Emphasizing the temporal and ontological difference between the beginning and the end of the epigenetic reprogramming process, and providing a different reading of Aristotle, Adrian J. Walker, in the two articles that follow, responds both to Brugger, “Reasonable Doubts. A Reply to E. Christian Brugger” and to an article by Edward J. Furton that appeared last year in the National Catholic Bioethics Quarterly: “Who are the Real Aristotelians? A Reply to Edward J. Furton.”

David L. Schindler, in “Agere sequitur esse: What Does It Mean? A Reply to Father Austriaco,” shows that Austriaco (like other OAR proponents) filters his claim about the relation between the zygotic epigenetic state and human identity through a misreading of the agere sequitur esse principle that actually turns it upside down. Schindler then outlines his own understanding of the Thomistic notion of an organism as this pertains to the ANT-OAR proposal.

Notes and Comments appropriately closes the issue with two selections that have to do with the flesh, which, as Tertullian famously put it, is what our salvation hinges on.

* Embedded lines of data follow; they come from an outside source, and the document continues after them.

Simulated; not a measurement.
{"formula": "V8MoRu2", "space_group": "C2/m", "property": "plasma frequency and Fermi velocity", "method": {"name": "r²SCAN", "program": "The DFT code and BoltzTraP2 26.3.1", "known_error": "In our tests on 28 metals, its plasma frequencies missed the measured ones by 13% in the median and were mostly too high, most of all in the magnets Fe and FeSn, at 1.7 and 2.6 times the measured."}, "notes": ["BoltzTraP2 interpolated the bands from 9016 irreducible k-points. The sums over the Fermi surface are at 300 K, without spin–orbit coupling. The plasma frequency is Drude's, unscreened. All electrons are taken to have one mean free path λ, which isn't calculated. Correlations that make electrons heavier are left out."], "values": {"plasma_frequency_eV": 4.75, "rms_fermi_velocity_1e5_m_per_s": 4.44, "resistivity_times_mean_free_path_1e-16_ohm_m2": 10.7, "lowest_plasma_frequency_eV": 4.49, "highest_plasma_frequency_eV": 5.01, "resistivity_times_mean_free_path_along_best_axis_1e-16_ohm_m2": 9.99, "resistivity_times_mean_free_path_along_worst_axis_1e-16_ohm_m2": 11.7}, "structure": {"cell": {"a": 12.38, "b": 4.209, "c": 6.537, "beta": 120.22}, "sites": [["V", "4i", 0.0894, 0, 0.4534], ["V", "4i", 0.1818, 0, 0.9116], ["V", "4i", 0.3643, 0, 0.8201], ["V", "4i", 0.4512, 0, 0.2745], ["Mo", "2a", 0, 0, 0], ["Ru", "4i", 0.2747, 0, 0.3657]], "relaxed_in": "r²SCAN", "starting_structure": "a guess, made by putting other elements into another crystal's structure, and relaxing or resizing it with learned potentials"}, "ground_state": {"method": "r²SCAN", "program": "dft", "energy_above_hull_meV_per_atom": 0, "magnetic_order": "none"}, "notes_on_the_results": {"notes": ["The plasma frequency is 5.01 eV along b, 4.72 at 9° from the normal to the bc plane and 4.49 at 9° from c, with a root mean square of 4.75. On their own k-mesh, these sums have 0.59 states per eV and atom at the Fermi level.", "The resistivity times λ is 9.99 × 10⁻¹⁶ Ω m² along b, 10.4 at 3° from the normal to the bc plane and 11.7 at 3° from c, with a harmonic mean of 10.7."]}, "run_times": {"this_property": ["r²SCAN single point with band energies, 18 runs (11 atoms, 288 k-points): from 13 s (bands at 153 k-points) to 37 s (bands at 1,054 k-points) on 16 vCPUs (AMD EPYC), summing to 7.6 min.", "BoltzTraP2, band interpolation and Boltzmann transport, 4 runs (11 atoms, 7 bands): from 4 s (153 irreducible k-points) to 56 s (3,162 irreducible k-points) on 4 vCPUs (Intel Xeon), summing to 73 s.", "BoltzTraP2, band interpolation and Boltzmann transport (11 atoms, 7 bands, 9,016 irreducible k-points): 4.6 min on 32 vCPUs (AMD EPYC).", "Together these used 4.6 vCPU-hours."]}}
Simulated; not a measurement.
{"formula": "Zn2GaCr3Te8", "space_group": "R-3m", "property": "altermagnetism and spin splitting", "method": {"name": "r²SCAN+rVV10", "program": "dft", "known_error": "Its classing of a given order agreed with a second analysis for all 137 antiferromagnets in our tests, so it is as sure as the calculated order and structure."}, "notes": ["The values leave out spin–orbit coupling.", "The remaining notes are on the crystal's structure and ground state.", "The ground state's band edges weren't searched for again with spin–orbit coupling, so its gap with that may be too wide. The ground state's two gaps alone don't show whether spin–orbit coupling has inverted the bands.", "r²SCAN+rVV10 can give a metal moments that are too large, or that the real one lacks, and can choose the wrong order."], "caution": "The crystal's structure or ground state is in some doubt; see the notes after the results.", "values": {"is_altermagnet": false, "largest_spin_moment_within_a_sphere_μB": 3.12}, "structure": {"cell": {"a": 8.078, "c": 19.641}, "sites": [["Zn", "6c", 0, 0, 0.377], ["Ga", "3a", 0, 0, 0], ["Cr", "9d", 0.5, 0, 0.5], ["Te", "6c", 0, 0, 0.2417], ["Te", "18h", 0.156, 0.844, 0.0884]], "relaxed_in": "r²SCAN+rVV10", "starting_structure": "a calculated one, made by putting other elements into a structure from the Materials Project or the Crystallography Open Database and relaxing it with the learned potential PET-OMat"}, "ground_state": {"method": "r²SCAN+rVV10", "program": "dft", "energy_above_hull_meV_per_atom": 37, "magnetic_order": "antiferromagnetic"}, "notes_on_the_results": {"notes": ["In the calculated order, spins are parallel out to 4.04 Å, and opposed in all of the Cr–Cr pairs at 6.95 Å and in none at 7.00 Å. The real crystal's pattern can be another.", "It isn't an altermagnet, since a translation takes one spin's atoms to the other's, which makes the two spins' bands the same at every k-point. None of the orders that were searched is one.", "The remaining notes are on the crystal's structure and ground state.", "The ground state's bands, in r²SCAN+rVV10, touch or overlap only slightly, and that functional can close a real gap."]}}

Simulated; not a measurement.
{"formula": "SrMgGe", "space_group": "P4/nmm", "property": "dielectric response", "method": {"name": "r²SCAN perturbation theory, at 0 K", "program": "dft", "known_error": "In our tests against measurements, in r²SCAN, electronic permittivities were typically 5% off (81 crystals)."}, "notes": ["HSE06, or a U, can also open a gap in a crystal that is really a metal, and an insulator's response then doesn't apply to it."], "caution": "Some of these results are doubtful; see the notes after them.", "values": {"static_permittivity": null, "electronic_permittivity": null, "ionic_permittivity": null, "refractive_index": null, "principal_refractive_indices": null, "birefringence": null, "reflectance_below_the_gap": null, "electronic_polarisability_Å3_per_formula_unit": null, "static_permittivity_tensor": null, "electronic_permittivity_tensor": null, "born_charges_e": null, "infrared_active_frequencies_cm-1": null, "permittivity_that_each_adds": null, "other_optical_frequencies_cm-1": null, "highest_polar_longitudinal_frequency_cm-1": null}, "structure": {"origin_choice": 2, "cell": {"a": 4.555, "c": 7.567}, "sites": [["Sr", "2c", 0.25, 0.25, 0.3406], ["Mg", "2a", 0.75, 0.25, 0], ["Ge", "2c", 0.25, 0.25, 0.7806]], "relaxed_in": "r²SCAN", "starting_structure": "a calculated one from the Open Quantum Materials Database"}, "ground_state": {"method": "r²SCAN", "program": "dft", "energy_above_hull_meV_per_atom": 0, "magnetic_order": "none"}, "notes_on_the_results": {"notes": ["No permittivity is given. In r²SCAN the crystal has no gap, so it screens a steady field completely.", "The crystal has no gap in r²SCAN, and a separate run found one of 0.05 eV in HSE06.", "The remaining notes are on the crystal's structure and ground state.", "The ground state's bands, in r²SCAN, touch or overlap only slightly, and that functional can close a real gap."]}}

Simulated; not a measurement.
{"formula": "Ba2LaYS4", "space_group": "P2/m", "property": "Bader charges", "method": {"name": "r²SCAN+rVV10, with Bader's analysis of the density", "program": "our DFT code", "known_error": "In our tests on over 100 crystals, our DFT code's and VASP's mean charges of an element differed by 0.01 e in the median, and by about 0.3 e at most, in perchlorates, where our DFT code's match a calculation with all the electrons."}, "notes": ["A Bader charge is not an oxidation state: in a salt it's usually smaller, and in an alloy it also counts how the atoms share the space.", "Our own script averages the atoms' charges, and gives any maximum of the density on a bond between two like atoms of a non-metal or metalloid to those atoms.", "Electrons between the atoms, as in an electride, count as an atom's unless the density has a maximum there."], "values": {"mean_charges_e": {"Ba": 1.26, "La": 1.7, "Y": 1.9, "S": -1.53}, "mean_basin_volumes_Å3": {"Ba": 27.3, "La": 22.3, "Y": 15.9, "S": 30.8}}, "structure": {"cell": {"a": 7.261, "b": 4.179, "c": 7.508, "beta": 108.65}, "sites": [["Ba", "1a", 0, 0, 0], ["Ba", "1e", 0.5, 0.5, 0], ["La", "1f", 0, 0.5, 0.5], ["Y", "1g", 0.5, 0, 0.5], ["S", "2m", 0.2512, 0, 0.7204], ["S", "2n", 0.2718, 0.5, 0.285]], "relaxed_in": "r²SCAN+rVV10", "starting_structure": "a calculated one from the Alexandria database"}, "ground_state": {"method": "r²SCAN+rVV10", "program": "our DFT code", "energy_above_hull_meV_per_atom": 29, "magnetic_order": "none"}, "run_times": {"this_property": ["Our DFT code, r²SCAN+rVV10 single point with Bader charges (8 atoms, 384 k-points): 18 s on 16 vCPUs (AMD EPYC)."]}}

Gintautas Vaitoska, in “On the Relationship Between Contraception and Hardness of Heart,” shows how contraceptive sex destroys the tender intimacy at the heart of erotic love between man and woman.

In “Christmas Martyria: The Octave of the Word Made Flesh,” Michael Heintz highlights the recurrence of the martyrdom theme in the Octave of Christmas and so the connection between martyrdom and the Incarnation that the liturgy wishes to place before us for our contemplation.